On April 12, Sweet Briar College and the Paris Center welcomed Jean-Luc Fromental, scriptwriter and director of the collection Denoël Graphic, and Marcelino Truong, illustrator, author, and painter, to speak about graphic novels. The discussion centered around the accessibility of this literary form, its capacity to create a universal, visual language, and how the graphic novel might allow disparate cultures and ideas to be understood by a larger, global audience.

The evening began with with Fromental’s defining of the graphic novel, a concept born in the States in the 60s, developing from the comic books of specifically adolescent entertainment to subject matter geared towards adults. It was a transition arriving primarily from a change in format, where the large pages of Tintin suddenly became the smaller booklets comparable to holding a novel in hand.

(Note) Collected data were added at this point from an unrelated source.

Simulation summary

At the GGA-PBEsol level, rhombohedral Zr$_3$TaNb$_8$ intermetallic (space group R3m, No. 160) (lattice fixed to that of Zr$_3$TaCr$_8$) shows a calculated energy band gap of 0.00 eV.

According to GGA-PBEsol, monoclinic Pd$_8$Pb$_2$Bi intermetallic (space group C2/m, No. 12) has a calculated energy band gap of 0.00 eV.

At the HSE12 level, tetragonal Rh$_2$CoNiAl$_4$ intermetallic (space group P4mm, No. 99) shows a calculated energy band gap of 0.00 eV.

At the HSE level, Ta2Ag (space group Fmmm) shows a calculated energy band gap of 0.00 eV.

According to LDA, Si2CGe (space group Cm) (+0.75% biaxial strain in the (001) plane) has a calculated energy band gap of 0.00 eV.

According to HSE, monoclinic ordered ZnTe$_{0.25}$S$_{0.25}$Se$_{0.5}$ (space group Pm, No. 6) (Pm configuration, 62% heteroatomic pairs) has a calculated energy band gap of 1.76 eV.

According to HSE12s, rhombohedral ordered Cd$_{0.5}$Zn$_{0.5}$S$_{0.25}$Se$_{0.75}$ (space group R3m, No. 160) has a calculated energy band gap of 1.73 eV.

At the HSE level, orthorhombic MnFe$_8$Pd$_3$ intermetallic (space group Pmmm, No. 47) shows a calculated energy band gap of 0.00 eV.

According to HSE, trigonal MgS (magnesium sulfide) (space group P3m1, No. 156) has a calculated energy band gap of 4.52 eV.

According to r²SCAN, monoclinic Ba$_3$Li$_3$CdAu$_4$ intermetallic (space group Cm, No. 8) has a calculated energy band gap of 0.00 eV.

According to HSE, W (space group Im-3m) (-1% uniaxial strain along [110]) has a calculated energy band gap of 0.00 eV. When unstrained W (Im-3m) is measured, the band gap is 0 eV (a metal, no gap).

According to HSE06+D3, trigonal Zn$_3$SiO$_2$F$_6$ (space group P$\bar{3}$m1, No. 164) has a calculated energy band gap of 5.28 eV.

DFT results

| compound | case | theory | remark | quadrupole coupling C_Q of ⁶⁷Zn [MHz] | field-gradient asymmetry η |
|---|---|---|---|---|---|
| non-crystalline InGaZnO4 | Zn atom (bonded to 4 O; 3.91 Å from the defect) at an O vacancy (charge +2; the missing O was bonded to 2 Ga and 1 Zn; nearest metals Ga at 1.6 Å, Zn at 1.9 Å, Zn at 2.5 Å, Ga at 2.8 Å and Zn at 3.1 Å) | DFT-r2SCAN | such values missed their lab check; a learned potential made the glass; includes a lasting rearrangement of the glass | -24.1 | 0.61 |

## BaBi2Ta2O9 (space group I4/mmm)
r2SCAN meta-GGA results
mean electron mass: 0.50 m_e

## monoclinic BaNaNbSe4 (space group No. 11)
r2SCAN+rVV10 results
mean electron mass: 0.99 m_e

## Cs4Pa3NpS12 (space group Im-3m)
r2SCAN+rVV10 results
mean electron mass: 6.50 m_e

## BaSrMnTe3 (space group Cmcm)
r2SCAN+rVV10 results
mean electron mass: 0.54 m_e

## tetragonal CrCu2Rb2S4 (space group No. 132)
r2SCAN meta-GGA results
mean electron mass: 0.87 m_e

## monoclinic BaCl8Ga2Zr (space group No. 10)
r2SCAN+rVV10 results
mean electron mass: 3.90 m_e

## MgWO4 (space group C2/c)
r2SCAN meta-GGA results
mean electron mass: 4.70 m_e

## cubic Co2Se4Zn (space group No. 227)
r2SCAN meta-GGA results
mean electron mass: 0.81 m_e

## tetragonal Br5Cl2Ge2Rb3 (space group No. 139)
r2SCAN+rVV10 results
mean electron mass: 0.23 m_e

## trigonal H6LiRb2Rh (space group No. 164)
r2SCAN meta-GGA results
mean electron mass: 1.20 m_e

## orthorhombic LiO5V2 (space group No. 31)
r2SCAN+U results
mean electron mass: 19.00 m_e

## Ag2Mn2Fe(PO4)3 (space group C2)
r2SCAN+U results
mean electron mass: 26.00 m_e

{"compound": "Ti2Cl3Br3", "system": "2D sheet, both in-plane lattice constants changed by +0.5%", "method": "PBEsol", "remark": "doubtful", "electron affinity χ [eV]": 5.05}
{"compound": "Sn2Ge2SSe3", "system": "2D sheet, both in-plane lattice constants changed by -0.5%", "method": "HSEsol", "remark": "doubtful", "electron affinity χ [eV]": 3.17}
{"compound": "ZrSnS4", "system": "2D sheet", "method": "PBEsol", "electron affinity χ [eV]": 6.44}
{"compound": "CPH6F", "system": "2D sheet", "method": "r2SCAN", "remark": "doubtful", "electron affinity χ [eV]": 1.81}
{"compound": "HfSe2", "system": "sheet, -1% biaxial strain in its plane", "method": "PBEsol", "electron affinity χ [eV]": 5.55}
{"compound": "molybdenum ditelluride", "system": "2D sheet", "method": "r2SCAN+rVV10", "electron affinity χ [eV]": 3.91}
{"compound": "Hf3ZrSe8", "system": "2D sheet, both in-plane lattice constants changed by +1.5%", "method": "RPBE+SOC", "electron affinity χ [eV]": 4.88}
{"compound": "In5SbSe9", "system": "2D sheet", "method": "LAK", "remark": "doubtful", "electron affinity χ [eV]": 4.94}
{"compound": "copper(I) bromide", "system": "2D sheet, in the CuI lattice", "method": "PBEsol+D3", "electron affinity χ [eV]": 3.18}
{"compound": "Ge3Si3P4As2", "system": "2D sheet, both in-plane lattice constants changed by +2%", "method": "PBE", "electron affinity χ [eV]": 3.85}
{"compound": "SnSSe", "system": "2D sheet, both in-plane lattice constants changed by +1.6%", "method": "PBE", "remark": "doubtful", "electron affinity χ [eV]": 5.74}
{"compound": "CdSeMoO6", "system": "2D sheet, both in-plane lattice constants changed by +3%", "method": "r2SCAN", "electron affinity χ [eV]": 5.27}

Computed values

Ba₂LuSbO₆ (Fm3̄m, No. 225) was studied in r²SCAN, where its mean longitudinal optical phonon energy ħω_LO equals 57 meV.

Within r²SCAN, PtGeS (Pca2₁, No. 29) is found to have a mean longitudinal optical phonon energy ħω_LO of 30 meV, an ε∞ (polaron model input) of 15.82 and a static dielectric constant ε0 in the Fröhlich polaron model of 20.8.

Within r²SCAN, ZnCrO4 (Cmcm) is found to have a mean longitudinal optical phonon energy ħω_LO of 52 meV, an ε∞ (polaron model input) of 4.43 and a static dielectric constant ε0 in the Fröhlich polaron model of 10.1.

KGeBr₃ (R3c, No. 161) was studied in r2SCAN+rVV10, where its mean longitudinal optical phonon energy ħω_LO equals 21 meV and its static dielectric constant ε0 in the Fröhlich polaron model equals 11.3.

defect chalcopyrite HgAl2Se4 (I-4) was studied in r2SCAN+rVV10, where its mean longitudinal optical phonon energy ħω_LO equals 22 meV and its static dielectric constant ε0 in the Fröhlich polaron model equals 10.7.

First-principles data

Crystal	Space group	Case	Functional	Remark	Result	experimental value
InSeO3H	P-1	-	r²SCAN	-	strong-absorption onset (α = 10 μm⁻¹) 3.920 eV; reflectance at 589 nm 12.77 %; refractive index n (λ = 589 nm) 2.112; absorption index k at 589 nm 0.000; refractive index n (λ = 193 nm) 2.278; absorption index k at 193 nm 1.016	-
Nb2Fe3Ni	R-3m, No. 166	spins up-up-down	mBEEF	doubtful	ΔE vs. the FM-start solution 167.8 meV per Fe atom	-
In4NPAs2	P3m1, No. 156	at 4 GPa	LDA	-	density of states N(E) averaged over approximately EF ± 0.2 eV 0.095 states/eV per atom	-
dimanganese nitride (Mn2N)	Pnnm, No. 58	+2% biaxial strain in the (001) plane	MS0	-	density of states N(E) averaged over approximately EF ± 0.2 eV 0.426 states/eV per atom; spin polarization P close to the Fermi level 6.12 %; largest on-site spin moment 2.525 μB; elastic strain energy 7.911 meV atom⁻¹; mean in-plane normal stress in the tension-positive convention 8.470 GPa	unstrained Mn2N (orthorhombic, Pbcn): ordered moment = 1.6 μB (for Mn, 120 K)
potassium bromoplatinate (K2PtBr6)	P4/mnc, No. 128	+2.25% biaxial strain in the (001) plane	HSE06@PBE	-	calculated direct gap Eg,dir 2.300 eV	-
InAl3AsSb3	P3m1	-	PBEsol	-	V/N 29 A^3/atom	-
NbV3	P4/nmm, No. 129	-	LDA	-	V/N 14 A^3/atom	-
Hf3TiP4	P3m1, No. 156	-	PET-OMAD-S (machine-learned potential)	-	single-crystal elastic constant C44 139.0 GPa; Poisson's ratio (Voigt–Reuss–Hill average) 0.267; longitudinal wave velocity of the polycrystalline aggregate 5.407 km/s; transverse acoustic velocity vT in polycrystalline form 3.050 km/s; Debye temperature from elastic constants 393.5 K	-
C20H20S2	P-1, No. 2	-	LDA	-	electron effective mass m* 2.24 m_0	-
Sc8AsP5S2	Immm, No. 71	-	r²SCAN	-	lattice parameter a 7.513 Å; b lattice parameter 7.513 Å; lattice constant c 10.62 Å; ρ_calc 3.623 g cm⁻³; average nearest-neighbor distance ⟨dNN⟩ 2.643 Å	-
Ni3PdSn3	Cm, No. 8	-	LDA	doubtful: it includes the strain energy of another functional's geometry	formation enthalpy -0.2 eV per atom	-
LaAlF6	Fm-3m, No. 225	-1% uniaxial strain along [110]	AM05	doubtful	directional harmonic mean hole mass ⟨1/mh*⟩⁻¹ 5.509 m_0	-
Ba2MnO3	P-3m1	at 16 GPa	HSE06	-	lattice constant c 8.653 Å; ρ_calc 6.944 g cm⁻³; average nearest-neighbor distance ⟨dNN⟩ 2.425 Å; smallest first-neighbour distance of oxygen 2.270 Å; dilatation ΔV/V -12.35 %	-
K2HgSiSe4	I-42m	-	PBEsol	-	calculated band gap 1.8 eV	-
C8H6F3NO	P-1, No. 2	-	HSE06+D3(BJ)	-	calculated direct gap Eg,dir 4.751 eV	-
Cs2UO4	I4/mmm	+1.5% biaxial strain in the (001) plane	PBEsol	-	εs 14	-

Truong spoke about this understanding of the graphic novel with specific reference to his two works Une si jolie petite guerre and Give Peace a Chance. The genre gave him the liberty to explore his family’s life in the context of the Vietnam War, and the multiple layers which exist in reading a graphic novel, allowing the text to be at once personal and historical, letting two narratives take place alongside one another simultaneously. In presenting a series of images which served as the inspiration for his work, Truong was able to contrast his particular perspective on reality with the artistic propaganda which continues to dominate the discussion of the Vietnam War.